◆ Exercise prompt
The answer must be every line of the records below that contains the word "cell", copied out.

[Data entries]
· · · · · · ·

Relaxed structures: LaBiFe2O6

In LaBiFe2O6, the spins of the Fe atoms were started parallel, alternating in sign from one plane of Fe to the next, or absent. The atoms, the lattice and the sizes of the moments relaxed in each state.

LaBiFe2O6 (R32), spins ferromagnetic, unstable to distortion according to a learned potential, relaxed in PBEsol (VASP):
{"group": "R32", "cell": {"a": 5.455, "c": 12.996}, "sites": [["Bi", "3a", 0, 0, 0], ["Fe", "6c", 0, 0, 0.2493], ["La", "3b", 0, 0, 0.5], ["O", "9d", 0, 0.4348, 0], ["O", "9e", 0, 0.5543, 0.5]]}

LaBiFe2O6 (started in R32), spins alternating (0001) planes, relaxed in PBEsol (VASP):
{"group": "R3", "cell": {"a": 5.551, "c": 13.214}, "sites": [["Bi", "3a", 0, 0, 0.0005], ["Fe", "3a", 0, 0, 0.2494], ["Fe", "3a", 0, 0, 0.7508], ["La", "3a", 0, 0, 0.5002], ["O", "9b", 0.0852, 0.3334, 0.3332], ["O", "9b", 0.094, 0.7603, 0.8331]]}

LaBiFe2O6 (R32), no spin, relaxed in PBEsol (VASP):
{"group": "R32", "cell": {"a": 5.412, "c": 12.758}, "sites": [["Bi", "3a", 0, 0, 0], ["Fe", "6c", 0, 0, 0.2497], ["La", "3b", 0, 0, 0.5], ["O", "9d", 0, 0.4296, 0], ["O", "9e", 0, 0.5627, 0.5]]}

· · · · · · ·

◆ The completed task
{"group": "R32", "cell": {"a": 5.455, "c": 12.996}, "sites": [["Bi", "3a", 0, 0, 0], ["Fe", "6c", 0, 0, 0.2493], ["La", "3b", 0, 0, 0.5], ["O", "9d", 0, 0.4348, 0], ["O", "9e", 0, 0.5543, 0.5]]}
{"group": "R3", "cell": {"a": 5.551, "c": 13.214}, "sites": [["Bi", "3a", 0, 0, 0.0005], ["Fe", "3a", 0, 0, 0.2494], ["Fe", "3a", 0, 0, 0.7508], ["La", "3a", 0, 0, 0.5002], ["O", "9b", 0.0852, 0.3334, 0.3332], ["O", "9b", 0.094, 0.7603, 0.8331]]}
{"group": "R32", "cell": {"a": 5.412, "c": 12.758}, "sites": [["Bi", "3a", 0, 0, 0], ["Fe", "6c", 0, 0, 0.2497], ["La", "3b", 0, 0, 0.5], ["O", "9d", 0, 0.4296, 0], ["O", "9e", 0, 0.5627, 0.5]]}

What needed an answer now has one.